RO-019_CAMBERWELL
Three Outies: Ground Floor Flat Refurbishment & Extension
The client was living in a ground floor flat of a Victorian terraced house. The 2 bedrooms in the main body of the house (typically front and rear reception rooms) were of a good size and well proportioned, however the kitchen and living room in the rear of the L-shaped plan were relatively small and a dining space was missing. The bathroom positioned in the right location between bedrooms and kitchen needed refurbishing as well and a new layout to include the previously separate WC. The flat featured a beautiful, generous and deep rear garden.
The project was under time pressure and needed to run absolutely smoothly as it had to be finished for the birth of their twins!

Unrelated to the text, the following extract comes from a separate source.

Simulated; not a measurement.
{"molecule": "OsOCl3", "what": "How trichlorooxoosmium ionises, takes up an electron and breaks into ions, in the gas", "formula": "Cl3OOs", "about": "Each species is calculated as one molecule in vacuum, in its lowest form found. Molecules are chosen to fill series, and some have never been made.", "series": ["The ions of MOCl3, in the gas", "The ions of OsOClₙ, in the gas", "Ions by the loss of O from MOCl3, in the gas", "Ions by the loss of O from OsOClₙ, in the gas", "Ions by the loss of Cl from MOCl3, in the gas", "Ions by the loss of Cl from OsOClₙ, in the gas"], "method": {"program": "PySCF 2.15.1, with density fitting. Our own code converges most of its orbitals, by direct minimisation, moves the atoms, and does some of its sums in a faster order.", "structures": "Relaxed in ωB97X-D3(BJ) and def2-TZVP (def2-SVP on C and H past 12 atoms), with core potentials beyond Kr, and with diffuse s and p functions for an anion. Differences of its forces gave the harmonic vibrations.", "search": "A neutral's shapes, conformers and spins were searched with the learned potential OrbMol-v2, and then with DFT. Each ion was relaxed in its likely spins, first in def2-SVP, from the neutral's structure, from forms that the potential proposed and, with up to 8 atoms, from stretched and bent ones. It's the lowest form that any start reached, even if its bonds changed. Other isomers weren't searched for, and may lie lower.", "energies": "Differences of single points on those structures, with all electrons and scalar relativity (X2C), in x2c-TZVPPall with diffuse s, p and d functions (on H, x2c-TZVPall with a diffuse s). Each electronic state is the lowest found in ωB97X-D3(BJ), and the other methods start from it. Open shells are unrestricted, and so is a singlet where that was found to lower it. The main method is ωB97M-V, whose VV10 term is added after convergence, and B2GP-PLYP is a double hybrid. Each species has the spin that is lowest in ωB97M-V, unless all three other functionals put another lower. PBE0, and r²SCAN more so, tend to spread a hole or an extra electron too widely, which makes such ions too stable. An anion counts only if it holds its electron, in ωB97M-V and at its own structure, since the energy of one that doesn't depends on the basis.", "CCSD(T)": "On BHandHLYP's determinant of the same state, in x2c-QZVPPall with diffuse s to f functions (on H, x2c-TZVPPall with diffuse s and p). The empty orbitals are cut to the natural ones with fillings over about 10⁻⁴, and MP2 adds the rest. The valence is correlated, with the outer core of groups 1 to 12 and the filled d shell of groups 13 and 14. It isn't extrapolated to a complete basis.", "shared_terms": "Every method's value includes the same spin–orbit shift, from two-component X2C with Boettger's screening, in a split-valence basis, with 30% exact and 70% non-collinear Slater exchange, whose spin part is scaled where a transition metal's spin would otherwise change. In tests that scaling itself lowered a state by up to 0.14 eV (2% of an ionisation energy), and which states had it isn't recorded. The shift can also miss much of a degenerate level's lowering, which matters most in small radicals of heavy metals. Adiabatic values and thresholds are for 0 K, with the same unscaled zero-point energies. Vertical ones have none. An affinity is positive where the anion lies below the neutral."}, "checks_against_measurements": ["On 24 measured vertical ionisation energies of transition metals' compounds (d⁰ and d¹⁰ halides and oxides, metallocenes and two carbonyls), ωB97M-V is off by a mean of 0.22 eV (2.3%), which passes the limit of 5% that was set beforehand, as do its trends. It had no case like this one, so this counts as unchecked.", "On 23 measured adiabatic ionisation energies of transition metals' compounds (small oxides, carbonyls, Cp compounds and three monofluorides), ωB97M-V is off by a mean of 0.22 eV (2.9%), which passes the limit of 5% that was set beforehand, as do its trends. It had no case like this one, so this counts as unchecked.", "On 35 measured adiabatic electron affinities of transition metals' compounds (mostly oxides and carbonyls, with only two halides), ωB97M-V is off by a mean of 0.21 eV (9.9%), which passes the limit of 12% that was set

We discouraged a side return extension in this case as the space was needed at the end of the annex and not in front of the bathroom and the 2 double bedrooms should not be compromised in terms of space, light and outlook. No planning risk was to be taken. The garden offered plenty of space to extend.
The developed design proposed a standard 3m rear extension of the existing annex and a scheme of 3 large, modern, square bay windows, which were pushed out into the side return. They feature frameless glass corners and the solid floors and roofs cantilever out over the external ground, so no foundation work was necessary.
The big glass pane facing the side return is opaque to let much light but no views in while the clear, small side panels channels the views to the garden and through one ‘outie’ after the other.
Each of them contains one of the crucial functions of the new, main, open-plan space of the flat. This layout proved itself very spatially effective: The first ‘outie’ – all of them being 600mm deep- offers a space for part of the kitchen run, comprising the sink.
The second is the client’s study, with a desk neatly built into it, some pull-out table top for the keyboard, space & connection cables for the computers and folding door panels in order to close it all off after work!
The lounge outie features a build-in couch allowing sitting -even in winter- half inside and half outside, blurring the boundaries between the lounge and the garden. The couch, cushion and pads could fold out into a guest bed as well, which could be closed off by an extra curtain.
2.8m high sliding folding doors allow opening the kitchen-dining-living area in its entire width to the patio and garden, without any threshold, which provides a spatially generous feel for the whole flat.